▸ **EXERCISE REQUIREMENTS**
In one to three sentences, explain why, according to the text on electronic viewfinders, manufacturers are pushing to make their cameras autofocus in the lowest and darkest situations possible.

▸ **STUDY TEXT**

It Might Be the Wrong Camera
First off, not all electronic viewfinders are created equal. The best ones we’ve tested tend to be on Canon, Nikon, Panasonic, and Leica bodies. Fujifilm’s are alright. Sony’s aren’t always there, or they tend to be small with a small amount of magnification. Panasonic’s tend to be so good that I sometimes don’t need my glasses to shoot with them because of the diopter. So overall, you have to just try various electronic viewfinders.
Probably the best one I’ve used is on the Canon EOS R5.
Disable Exposure Preview
This is a big one! Always disable exposure preview with electronic viewfinders. Lots of folks will say you’re then throwing away a big advantage. And in some ways, you are. But if you know how to meter to begin with, you won’t need to worry. Keeping exposure preview also slows the camera’s autofocus. That’s why manufacturers are pushing to make their cameras autofocus down to the lowest and darkest situations possible. The darker the scene is that your camera sees, the harder it will be to focus on the subject.

▸ **DATA EXTRACTS**
- 3C-CSi, defect pair of a boron-on-silicon substitution and a boron-on-carbon substitution, lowest-energy structure taken separately for each charge: HSE06 (remark: not checked against measurements) E_f(strained) − E_f(unstrained) for q = -1 at EF = E_VBM, hydrostatic ΔV/V0 = -1.5% -28 meV, E_f(strained) − E_f(unstrained) for q = -1 at EF = E_VBM, hydrostatic ΔV/V0 = +1.5% 21 meV, ΔEf at -2% biaxial strain in the (001) plane, lowest-energy defect orientation, q = -1, EF = E_VBM -171 meV, ΔEf at +2% biaxial strain in the (001) plane, lowest-energy defect orientation, q = -1, EF = E_VBM -136 meV, change in defect formation energy at -1% strain under uniaxial stress along [110] for charge state -1, most favorable orientation, Fermi level at the VBM -96 meV, change in defect formation energy at +1% strain under uniaxial stress along [110] for charge state -1, most favorable orientation, Fermi level at the VBM -36 meV
- monoclinic O2Zr (space group P2_1/c, no. 14), osmium-on-zirconium substitution, lowest-energy structure taken separately for each charge: HSE06 (remark: the supercell may bias an open shell's anisotropy; not checked against measurements) E_f(strained) − E_f(unstrained) for q = -1 at EF = E_VBM, hydrostatic ΔV/V0 = -1.5% 7 meV, E_f(strained) − E_f(unstrained) for q = -1 at EF = E_VBM, hydrostatic ΔV/V0 = +1.5% 18 meV, E_form(ε_biax = -2%) − E_form(ε_biax = 0), (001) plane, q = -1, EF = EV -12 meV, E_form(ε_biax = +2%) − E_form(ε_biax = 0), (001) plane, q = -1, EF = EV 32 meV, ΔE^f (q = -1, EF = Ev, σ ∥ [100], ε = -1%) 42 meV, ΔE^f (q = -1, EF = Ev, σ ∥ [100], ε = +1%) -40 meV
- orthorhombic HfO2 (space group Pca2_1, no. 29), oxygen divacancy, lowest-energy structure taken separately for each charge: HSE06 (remark: the supercell may bias an open shell's anisotropy; not checked against measurements) E_f(strained) − E_f(unstrained) for q = +1 at EF = E_VBM, hydrostatic ΔV/V0 = -1.5% -64 meV, E_f(strained) − E_f(unstrained) for q = +1 at EF = E_VBM, hydrostatic ΔV/V0 = +1.5% 45 meV, E_form(ε_biax = -2%) − E_form(ε_biax = 0), (001) plane, q = +1, EF = EV -104 meV, E_form(ε_biax = +2%) − E_form(ε_biax = 0), (001) plane, q = +1, EF = EV 10 meV, ΔE^f (q = +1, EF = Ev, σ ∥ [100], ε = -1%) -15 meV, ΔE^f (q = +1, EF = Ev, σ ∥ [100], ε = +1%) 5 meV
- monoclinic HfO4Zr (space group Pc, no. 7), cobalt-on-hafnium substitution, chemically ordered alloy, most stable configuration at every charge state: HSE06 (remark: the supercell may bias an open shell's anisotropy; not checked against measurements) E_f(strained) − E_f(unstrained) for q = -1 at EF = E_VBM, hydrostatic ΔV/V0 = -1.5% -20 meV, E_f(strained) − E_f(unstrained) for q = -1 at EF = E_VBM, hydrostatic ΔV/V0 = +1.5% 14 meV, E_form(ε_biax = -2%) − E_form(ε_biax = 0), (001) plane, q = -1, EF = EV -117 meV, E_form(ε_biax = +2%) − E_form(ε_biax = 0), (001) plane, q = -1, EF = EV 24 meV, ΔE^f (q = -1, EF = Ev, σ ∥ [100], ε = -1%) -9 meV, ΔE^f (q = -1, EF = Ev, σ ∥ [100], ε = +1%) -2 meV
- β-Si3N4 (space group P63/m), interstitial H next to interstitial O, in its lowest form at each charge: HSE06 (remark: not checked against measurements) E_f(strained) − E_f(unstrained) for q = +1 at EF = E_VBM, hydrostatic ΔV/V0 = -1.5% 81 meV, E_f(strained) − E_f(unstrained) for q = +1 at EF = E_VBM, hydrostatic ΔV/V0 = +1.5% -81 meV, E_form(ε_biax = -2%) − E_form(ε_biax = 0), (001) plane, q = +1, EF = EV 227 meV, E_form(ε_biax = +2%) − E_form(ε_biax = 0), (001) plane, q = +1, EF = EV -215 meV, change in defect formation energy at -1% strain under uniaxial stress along [100] for charge state +1, most favorable orientation, Fermi level at the VBM 11 meV, change in defect formation energy at +1% strain under uniaxial stress along [100] for charge state +1, most favorable orientation, Fermi level at the VBM -67 meV
- diamond cubic Si, substitutional iron atom, lowest-energy structure taken separately for each charge: HSE06 (remark: the spin is unsure) formation energy relative to the unstrained crystal at -1.5% hydrostatic volume strain, defect charge 0 20 meV, formation energy relative to the unstrained crystal at +1.5% hydrostatic volume strain, defect charge 0 -23 meV, E_f(ε) − E_f(0) for charge state q = 0, biaxial strain ε = -2% in the (001) plane, most favorable orientation -112 meV, E_f(ε) − E_f(0) for charge state q = 0, biaxial strain ε = +2% in the (001) plane, most favorable orientation -200 meV, change in defect formation energy at -1% strain under uniaxial stress along [110] for charge state 0, most favorable orientation -69 meV, change in defect formation energy at +1% strain under uniaxial stress along [110] for charge state 0, most favorable orientation -36 meV
- Ta (space group Im-3m), W on Ta's site: PBEsol (remark: this method missed its lab check) hydrostatic strain-induced shift in formation energy at ΔV/V = -1.5% -45 meV, hydrostatic strain-induced shift in formation energy at ΔV/V = +1.5% 45 meV, ΔEf at -2% biaxial strain in the (110) plane -58 meV, ΔEf at +2% biaxial strain in the (110) plane 57 meV, change in defect formation energy at -1% strain under uniaxial stress along [100] -7 meV, change in defect formation energy at +1% strain under uniaxial stress along [100] 9 meV
- β-Ga2O3 (space group C2/m), Hg on Ga's site, in its lowest form at each charge: HSE06 (remark: the supercell may bias an open shell's anisotropy; not checked against measurements) E_f(strained) − E_f(unstrained) for q = +1 at EF = E_VBM, hydrostatic ΔV/V0 = -1.5% 162 meV, E_f(strained) − E_f(unstrained) for q = +1 at EF = E_VBM, hydrostatic ΔV/V0 = +1.5% -160 meV, E_form(ε_biax = -2%) − E_form(ε_biax = 0), (001) plane, q = +1, EF = EV 290 meV, E_form(ε_biax = +2%) − E_form(ε_biax = 0), (001) plane, q = +1, EF = EV -217 meV, ΔE^f (q = +1, EF = Ev, σ ∥ [100], ε = -1%) 18 meV, ΔE^f (q = +1, EF = Ev, σ ∥ [100], ε = +1%) -17 meV
- C (space group Fd-3m), vacancy of C next to interstitial H, in its lowest form at each charge: HSE06 E_f(strained) − E_f(unstrained) for q = -1 at EF = E_VBM, hydrostatic ΔV/V0 = -1.5% 87 meV, E_f(strained) − E_f(unstrained) for q = -1 at EF = E_VBM, hydrostatic ΔV/V0 = +1.5% -95 meV, ΔEf at -2% biaxial strain in the (001) plane, lowest-energy defect orientation, q = -1, EF = E_VBM 6 meV, ΔEf at +2% biaxial strain in the (001) plane, lowest-energy defect orientation, q = -1, EF = E_VBM -523 meV, change in defect formation energy at -1% strain under uniaxial stress along [110] for charge state -1, most favorable orientation, Fermi level at the VBM -38 meV, change in defect formation energy at +1% strain under uniaxial stress along [110] for charge state -1, most favorable orientation, Fermi level at the VBM -151 meV
- wurtzite AlN (space group P63mc), Zr on Al's site next to a vacancy of Al, in its lowest form at each charge: HSE06 (remark: not checked against measurements) E_f(strained) − E_f(unstrained) for q = -2 at EF = E_VBM, hydrostatic ΔV/V0 = -1.5% 208 meV, E_f(strained) − E_f(unstrained) for q = -2 at EF = E_VBM, hydrostatic ΔV/V0 = +1.5% -217 meV, E_form(ε_biax = -2%) − E_form(ε_biax = 0), (001) plane, q = -2, EF = EV 1213 meV, E_form(ε_biax = +2%) − E_form(ε_biax = 0), (001) plane, q = -2, EF = EV -1295 meV, change in defect formation energy at -1% strain under uniaxial stress along [100] for charge state -2, most favorable orientation, Fermi level at the VBM 215 meV, change in defect formation energy at +1% strain under uniaxial stress along [100] for charge state -2, most favorable orientation, Fermi level at the VBM -255 meV
- MgO (space group Fm-3m), vacancy of O next to a vacancy of O, in its lowest form at each charge: HSE06 (remark: not checked against measurements) formation energy relative to the unstrained crystal at -1.5% hydrostatic volume strain, defect charge 0 60 meV, formation energy relative to the unstrained crystal at +1.5% hydrostatic volume strain, defect charge 0 -68 meV, E_f(ε) − E_f(0) for charge state q = 0, biaxial strain ε = -2% in the (001) plane, most favorable orientation 72 meV, E_f(ε) − E_f(0) for charge state q = 0, biaxial strain ε = +2% in the (001) plane, most favorable orientation -154 meV, change in defect formation energy at -1% strain under uniaxial stress along [110] for charge state 0, most favorable orientation 23 meV, change in defect formation energy at +1% strain under uniaxial stress along [110] for charge state 0, most favorable orientation -32 meV
- zinc-blende GeSi, zinc-on-silicon substitution, chemically ordered alloy, most stable configuration at every charge state: HSE06 (remark: not checked against measurements) E_f(strained) − E_f(unstrained) for q = -1 at EF = E_VBM, hydrostatic ΔV/V0 = -1.5% 29 meV, E_f(strained) − E_f(unstrained) for q = -1 at EF = E_VBM, hydrostatic ΔV/V0 = +1.5% -32 meV, ΔEf at -2% biaxial strain in the (001) plane, lowest-energy defect orientation, q = -1, EF = E_VBM -130 meV, ΔEf at +2% biaxial strain in the (001) plane, lowest-energy defect orientation, q = -1, EF = E_VBM -304 meV, change in defect formation energy at -1% strain under uniaxial stress along [110] for charge state -1, most favorable orientation, Fermi level at the VBM -106 meV, change in defect formation energy at +1% strain under uniaxial stress along [110] for charge state -1, most favorable orientation, Fermi level at the VBM -80 meV
- bixbyite O3Y2, zinc-on-yttrium substitution, lowest-energy structure taken separately for each charge: HSE06 (remark: not checked against measurements) E_f(strained) − E_f(unstrained) for q = -1 at EF = E_VBM, hydrostatic ΔV/V0 = -1.5% -75 meV, ΔEf at -2% biaxial strain in the (001) plane, lowest-energy defect orientation, q = -1, EF = E_VBM -160 meV, change in defect formation energy at -1% strain under uniaxial stress along [110] for charge state -1, most favorable orientation, Fermi level at the VBM -46 meV, change in defect formation energy at +1% strain under uniaxial stress along [110] for charge state -1, most favorable orientation, Fermi level at the VBM -9 meV
- α-Al2O3 (space group R-3c, no. 167), defect pair of a fluorine-on-oxygen substitution and a carbon-on-aluminum substitution, lowest-energy structure taken separately for each charge: HSE06 (remark: the supercell may bias an open shell's anisotropy; not checked against measurements) E_f(strained) − E_f(unstrained) for q = +1 at EF = E_VBM, hydrostatic ΔV/V0 = -1.5% -1 meV, E_f(strained) − E_f(unstrained) for q = +1 at EF = E_VBM, hydrostatic ΔV/V0 = +1.5% -10 meV, E_form(ε_biax = -2%) − E_form(ε_biax = 0), (001) plane, q = +1, EF = EV -274 meV, change in defect formation energy at -1% strain under uniaxial stress along [100] for charge state +1, most favorable orientation, Fermi level at the VBM -56 meV, change in defect formation energy at +1% strain under uniaxial stress along [100] for charge state +1, most favorable orientation, Fermi level at the VBM 65 meV
- anatase O2Ti, defect pair of hydrogen in an interstitial position and a vacancy on the oxygen sublattice, lowest-energy structure taken separately for each charge: HSE06 (remark: the pair may not be bound; it may have changed its form; not checked against measurements) E_f(strained) − E_f(unstrained) for q = +3 at EF = E_VBM, hydrostatic ΔV/V0 = -1.5% 176 meV, E_form(ε_biax = -2%) − E_form(ε_biax = 0), (001) plane, q = +3, EF = EV -33 meV, change in defect formation energy at -1% strain under uniaxial stress along [100] for charge state +3, most favorable orientation, Fermi level at the VBM -53 meV
- orthorhombic NiSi (space group Pnma, no. 62), vacancy on the nickel sublattice: PBEsol (remark: not checked against measurements) hydrostatic strain-induced shift in formation energy at ΔV/V = -1.5% -81 meV, hydrostatic strain-induced shift in formation energy at ΔV/V = +1.5% 71 meV, ΔEf at -2% biaxial strain in the (001) plane -183 meV, ΔEf at +2% biaxial strain in the (001) plane 73 meV, change in defect formation energy at -1% strain under uniaxial stress along [100] -4 meV, change in defect formation energy at +1% strain under uniaxial stress along [100] 1 meV
- alpha-quartz O2Si, defect pair of a fluorine-on-oxygen substitution and an arsenic-on-silicon substitution, lowest-energy structure taken separately for each charge: HSE06 (remark: not checked against measurements) E_f(strained) − E_f(unstrained) for q = -2 at EF = E_VBM, hydrostatic ΔV/V0 = -1.5% 38 meV, E_f(strained) − E_f(unstrained) for q = -2 at EF = E_VBM, hydrostatic ΔV/V0 = +1.5% -45 meV, E_form(ε_biax = -2%) − E_form(ε_biax = 0), (001) plane, q = -2, EF = EV 145 meV, change in defect formation energy at -1% strain under uniaxial stress along [100] for charge state -2, most favorable orientation, Fermi level at the VBM 7 meV, change in defect formation energy at +1% strain under uniaxial stress along [100] for charge state -2, most favorable orientation, Fermi level at the VBM -112 meV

▸ **EXERCISE SOLUTION**
Keeping exposure preview on slows the camera's autofocus. The darker the scene that the camera sees, the harder it is to focus on the subject.